(Aim of the task): The data should be transcribed in its entirety, word for word.

(Given data):
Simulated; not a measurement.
{"molecule": "HfCp2(NH2)2", "what": "How diamidobis(cyclopentadienyl)hafnium ionises, takes up an electron and breaks into ions, in the gas", "formula": "C10H14HfN2", "ligands": {"Cp": "cyclopentadienyl", "NH2": "amido"}, "about": "Each species is calculated as one molecule in vacuum, in its lowest form found. Molecules are chosen to fill series, and some have never been made.", "series": ["The ions of Hf(NH2)2X2, in the gas", "The ions of HfCp2X2, in the gas", "The ions of HfCpₙ(NH2)2, in the gas", "The ions of HfCp₄₋ₙ(NH2)ₙ, in the gas", "The ions of HfCp2(NH2)ₙ, in the gas", "Ions by the loss of X from Hf(NH2)2X2, in the gas", "Ions by the loss of Cp from HfCp2X2, in the gas", "Ions by the loss of Cp from HfCp2(NH2)ₙ, in the gas", "Ions by the loss of NH2 from Hf(NH2)2X2, in the gas", "Ions by the loss of X from HfCp2X2, in the gas", "Ions by the loss of NH2 from HfCpₙ(NH2)2, in the gas", "Ions by the loss of NH2 from HfCp₄₋ₙ(NH2)ₙ, in the gas"], "method": {"program": "PySCF 2.15.1, with density fitting. Our own code converges most of its orbitals, by direct minimisation, moves the atoms, and does some of its sums in a faster order.", "structures": "Relaxed in ωB97X-D3(BJ) and def2-TZVP (def2-SVP on C and H past 12 atoms), with core potentials beyond Kr, and with diffuse s and p functions for an anion. Differences of its forces gave the harmonic vibrations.", "search": "A neutral's shapes, conformers and spins were searched with the learned potential OrbMol-v2, and then with DFT. Each ion was relaxed in its likely spins, first in def2-SVP, from the neutral's structure, from forms that the potential proposed and, with up to 8 atoms, from stretched and bent ones. It's the lowest form that any start reached, even if its bonds changed. Other isomers weren't searched for, and may lie lower.", "energies": "Differences of single points on those structures, with all electrons and scalar relativity (X2C), in x2c-TZVPPall with diffuse s, p and d functions (on H, x2c-TZVPall with a diffuse s). Each electronic state is the lowest found in ωB97X-D3(BJ), and the other methods start from it. Open shells are unrestricted, and so is a singlet where that was found to lower it. The main method is ωB97M-V, whose VV10 term is added after convergence, and B2GP-PLYP is a double hybrid. Each species has the spin that is lowest in ωB97M-V, unless all three other functionals put another lower. PBE0, and r²SCAN more so, tend to spread a hole or an extra electron too widely, which makes such ions too stable. An anion counts only if it holds its electron, in ωB97M-V and at its own structure, since the energy of one that doesn't depends on the basis.", "shared_terms": "Every method's value includes the same spin–orbit shift, from two-component X2C with Boettger's screening, in a split-valence basis, with 30% exact and 70% non-collinear Slater exchange, whose spin part is scaled where a transition metal's spin would otherwise change. In tests that scaling itself lowered a state by up to 0.14 eV (2% of an ionisation energy), and which states had it isn't recorded. The shift can also miss much of a degenerate level's lowering, which matters most in small radicals of heavy metals. Adiabatic values and thresholds are for 0 K, with the same unscaled zero-point energies. Vertical ones have none. An affinity is positive where the anion lies below the neutral.", "neutrals_whose_search_was_refined_in_PBE0-D3(BJ)_in_dft": ["HfCp2(NH2)2", "HfCp(NH2)2", "Cp", "HfCp2(NH2)", "NH2"]}, "checks_against_measurements": ["On 24 measured vertical ionisation energies of transition metals' compounds (d⁰ and d¹⁰ halides and oxides, metallocenes and two carbonyls), ωB97M-V is off 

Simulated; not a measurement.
{"formula": "Sr2AgGa3Al4", "space_group": "P-4m2", "property": "electric field gradients and quadrupole couplings", "method": {"name": "r²SCAN", "program": "dft", "known_error": "In our tests on 74 crystals, 83 quadrupole couplings of various elements lay typically 10% from the measured ones, and within 25% four times in five, though small ones can be far off."}, "notes": ["The gradients are for atoms at rest. Vzz is the tensor's principal value of largest size. A coupling is the size of eQVzz/h, for the isotope's tabulated quadrupole moment Q (Stone, IAEA, INDC(NDS)-0833, 2021). A site's number counts its element's sites in the structure's order."], "caution": "Some of these results are doubtful; see the notes after them.", "values": {"sites": {"Sr": {"Vzz_1e21_V_per_m2": -1.97, "asymmetry": 0.74, "isotope": "87Sr", "quadrupole_coupling_size_MHz": 14.6, "highest_NQR_line_MHz": 2.31}, "Ag": {"Vzz_1e21_V_per_m2": -6.6, "asymmetry": 0.0}, "Ga1": {"Vzz_1e21_V_per_m2": -5.43, "asymmetry": 0.0, "isotope": "69Ga", "quadrupole_coupling_size_MHz": 22.5, "highest_NQR_line_MHz": 11.2}, "Ga2": {"Vzz_1e21_V_per_m2": -2.14, "asymmetry": 0.19, "isotope": "69Ga", "quadrupole_coupling_size_MHz": 8.84, "highest_NQR_line_MHz": 4.45}, "Al1": {"Vzz_1e21_V_per_m2": -1.46, "asymmetry": 0.0, "Vzz_axis": "along c", "isotope": "27Al", "quadrupole_coupling_size_MHz": 5.17, "highest_NQR_line_MHz": 1.55}, "Al2": {"Vzz_1e21_V_per_m2": -1.68, "asymmetry": 0.0, "Vzz_axis": "along c", "isotope": "27Al", "quadrupole_coupling_size_MHz": 5.96, "highest_NQR_line_MHz": 1.79}, "Al3": {"Vzz_1e21_V_per_m2": 0.3, "asymmetry": 0.83, "Vzz_axis": "at right angles to c", "isotope": "27Al", "quadrupole_coupling_size_MHz": 1.07, "highest_NQR_line_MHz": 0.291}}}, "structure": {"cell": {"a": 4.36, "c": 11.153}, "sites": [["Sr", "2g", 0, 0.5, 0.2492], ["Ag", "1a", 0, 0, 0], ["Ga", "1b", 0.5, 0.5, 0], ["Ga", "2g", 0, 0.5, 0.6369], ["Al", "1c", 0.5, 0.5, 0.5], ["Al", "1d", 0, 0, 0.5], ["Al", "2g", 0, 0.5, 0.8689]], "relaxed_in": "r²SCAN", "starting_structure": "a calculated one from the Alexandria database"}, "ground_state": {"method": "r²SCAN", "program": "dft", "energy_above_hull_meV_per_atom": 21, "magnetic_order": "none"}, "notes_on_the_results": {"notes": ["By Löwdin's projections, Al1's p orbital along the axis of Vzz holds 0.73 electrons, and the two across it 0.62 each on average; Al2's p orbital along the axis of Vzz holds 0.74 electrons, and the two across it 0.61 each on average; Al3's p orbital along the axis of Vzz holds 0.70 electrons, and the two across it 0.78 each on average. These counts move charge from anions to cations, so they compare only between sites with like neighbours, and to about 0.03 electron. In our tests an imbalance of under 0.2 electron followed the gradient poorly.", "At Sr, Ag, Ga1 and Ga2, a coarser mesh of k-points may change the gradient by up to a quarter, or by 0.04 × 10²¹ V/m² where it is small.", "Where the asymmetry is near 1, Vzz's sign and axis say little."]}, "run_times": {"this_property": ["r²SCAN single point with electric field gradients (10 atoms, 1,960 k-points): 20 s on 16 vCPUs (AMD EPYC).", "r²SCAN single point with electric field gradients (10 atoms, 864 k-points): 37 s on 4 vCPUs (AMD EPYC).", "r²SCAN single point (10 atoms, 384 k-points): 28 s on 4 vCPUs (AMD EPYC).", "Together these used 9.7 vCPU-minutes."]}}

(Expected answer):
Simulated; not a measurement.
{"molecule": "HfCp2(NH2)2", "what": "How diamidobis(cyclopentadienyl)hafnium ionises, takes up an electron and breaks into ions, in the gas", "formula": "C10H14HfN2", "ligands": {"Cp": "cyclopentadienyl", "NH2": "amido"}, "about": "Each species is calculated as one molecule in vacuum, in its lowest form found. Molecules are chosen to fill series, and some have never been made.", "series": ["The ions of Hf(NH2)2X2, in the gas", "The ions of HfCp2X2, in the gas", "The ions of HfCpₙ(NH2)2, in the gas", "The ions of HfCp₄₋ₙ(NH2)ₙ, in the gas", "The ions of HfCp2(NH2)ₙ, in the gas", "Ions by the loss of X from Hf(NH2)2X2, in the gas", "Ions by the loss of Cp from HfCp2X2, in the gas", "Ions by the loss of Cp from HfCp2(NH2)ₙ, in the gas", "Ions by the loss of NH2 from Hf(NH2)2X2, in the gas", "Ions by the loss of X from HfCp2X2, in the gas", "Ions by the loss of NH2 from HfCpₙ(NH2)2, in the gas", "Ions by the loss of NH2 from HfCp₄₋ₙ(NH2)ₙ, in the gas"], "method": {"program": "PySCF 2.15.1, with density fitting. Our own code converges most of its orbitals, by direct minimisation, moves the atoms, and does some of its sums in a faster order.", "structures": "Relaxed in ωB97X-D3(BJ) and def2-TZVP (def2-SVP on C and H past 12 atoms), with core potentials beyond Kr, and with diffuse s and p functions for an anion. Differences of its forces gave the harmonic vibrations.", "search": "A neutral's shapes, conformers and spins were searched with the learned potential OrbMol-v2, and then with DFT. Each ion was relaxed in its likely spins, first in def2-SVP, from the neutral's structure, from forms that the potential proposed and, with up to 8 atoms, from stretched and bent ones. It's the lowest form that any start reached, even if its bonds changed. Other isomers weren't searched for, and may lie lower.", "energies": "Differences of single points on those structures, with all electrons and scalar relativity (X2C), in x2c-TZVPPall with diffuse s, p and d functions (on H, x2c-TZVPall with a diffuse s). Each electronic state is the lowest found in ωB97X-D3(BJ), and the other methods start from it. Open shells are unrestricted, and so is a singlet where that was found to lower it. The main method is ωB97M-V, whose VV10 term is added after convergence, and B2GP-PLYP is a double hybrid. Each species has the spin that is lowest in ωB97M-V, unless all three other functionals put another lower. PBE0, and r²SCAN more so, tend to spread a hole or an extra electron too widely, which makes such ions too stable. An anion counts only if it holds its electron, in ωB97M-V and at its own structure, since the energy of one that doesn't depends on the basis.", "shared_terms": "Every method's value includes the same spin–orbit shift, from two-component X2C with Boettger's screening, in a split-valence basis, with 30% exact and 70% non-collinear Slater exchange, whose spin part is scaled where a transition metal's spin would otherwise change. In tests that scaling itself lowered a state by up to 0.14 eV (2% of an ionisation energy), and which states had it isn't recorded. The shift can also miss much of a degenerate level's lowering, which matters most in small radicals of heavy metals. Adiabatic values and thresholds are for 0 K, with the same unscaled zero-point energies. Vertical ones have none. An affinity is positive where the anion lies below the neutral.", "neutrals_whose_search_was_refined_in_PBE0-D3(BJ)_in_dft": ["HfCp2(NH2)2", "HfCp(NH2)2", "Cp", "HfCp2(NH2)", "NH2"]}, "checks_against_measurements": ["On 24 measured vertical ionisation energies of transition metals' compounds (d⁰ and d¹⁰ halides and oxides, metallocenes and two carbonyls), ωB97M-V is off 

Simulated; not a measurement.
{"formula": "Sr2AgGa3Al4", "space_group": "P-4m2", "property": "electric field gradients and quadrupole couplings", "method": {"name": "r²SCAN", "program": "dft", "known_error": "In our tests on 74 crystals, 83 quadrupole couplings of various elements lay typically 10% from the measured ones, and within 25% four times in five, though small ones can be far off."}, "notes": ["The gradients are for atoms at rest. Vzz is the tensor's principal value of largest size. A coupling is the size of eQVzz/h, for the isotope's tabulated quadrupole moment Q (Stone, IAEA, INDC(NDS)-0833, 2021). A site's number counts its element's sites in the structure's order."], "caution": "Some of these results are doubtful; see the notes after them.", "values": {"sites": {"Sr": {"Vzz_1e21_V_per_m2": -1.97, "asymmetry": 0.74, "isotope": "87Sr", "quadrupole_coupling_size_MHz": 14.6, "highest_NQR_line_MHz": 2.31}, "Ag": {"Vzz_1e21_V_per_m2": -6.6, "asymmetry": 0.0}, "Ga1": {"Vzz_1e21_V_per_m2": -5.43, "asymmetry": 0.0, "isotope": "69Ga", "quadrupole_coupling_size_MHz": 22.5, "highest_NQR_line_MHz": 11.2}, "Ga2": {"Vzz_1e21_V_per_m2": -2.14, "asymmetry": 0.19, "isotope": "69Ga", "quadrupole_coupling_size_MHz": 8.84, "highest_NQR_line_MHz": 4.45}, "Al1": {"Vzz_1e21_V_per_m2": -1.46, "asymmetry": 0.0, "Vzz_axis": "along c", "isotope": "27Al", "quadrupole_coupling_size_MHz": 5.17, "highest_NQR_line_MHz": 1.55}, "Al2": {"Vzz_1e21_V_per_m2": -1.68, "asymmetry": 0.0, "Vzz_axis": "along c", "isotope": "27Al", "quadrupole_coupling_size_MHz": 5.96, "highest_NQR_line_MHz": 1.79}, "Al3": {"Vzz_1e21_V_per_m2": 0.3, "asymmetry": 0.83, "Vzz_axis": "at right angles to c", "isotope": "27Al", "quadrupole_coupling_size_MHz": 1.07, "highest_NQR_line_MHz": 0.291}}}, "structure": {"cell": {"a": 4.36, "c": 11.153}, "sites": [["Sr", "2g", 0, 0.5, 0.2492], ["Ag", "1a", 0, 0, 0], ["Ga", "1b", 0.5, 0.5, 0], ["Ga", "2g", 0, 0.5, 0.6369], ["Al", "1c", 0.5, 0.5, 0.5], ["Al", "1d", 0, 0, 0.5], ["Al", "2g", 0, 0.5, 0.8689]], "relaxed_in": "r²SCAN", "starting_structure": "a calculated one from the Alexandria database"}, "ground_state": {"method": "r²SCAN", "program": "dft", "energy_above_hull_meV_per_atom": 21, "magnetic_order": "none"}, "notes_on_the_results": {"notes": ["By Löwdin's projections, Al1's p orbital along the axis of Vzz holds 0.73 electrons, and the two across it 0.62 each on average; Al2's p orbital along the axis of Vzz holds 0.74 electrons, and the two across it 0.61 each on average; Al3's p orbital along the axis of Vzz holds 0.70 electrons, and the two across it 0.78 each on average. These counts move charge from anions to cations, so they compare only between sites with like neighbours, and to about 0.03 electron. In our tests an imbalance of under 0.2 electron followed the gradient poorly.", "At Sr, Ag, Ga1 and Ga2, a coarser mesh of k-points may change the gradient by up to a quarter, or by 0.04 × 10²¹ V/m² where it is small.", "Where the asymmetry is near 1, Vzz's sign and axis say little."]}, "run_times": {"this_property": ["r²SCAN single point with electric field gradients (10 atoms, 1,960 k-points): 20 s on 16 vCPUs (AMD EPYC).", "r²SCAN single point with electric field gradients (10 atoms, 864 k-points): 37 s on 4 vCPUs (AMD EPYC).", "r²SCAN single point (10 atoms, 384 k-points): 28 s on 4 vCPUs (AMD EPYC).", "Together these used 9.7 vCPU-minutes."]}}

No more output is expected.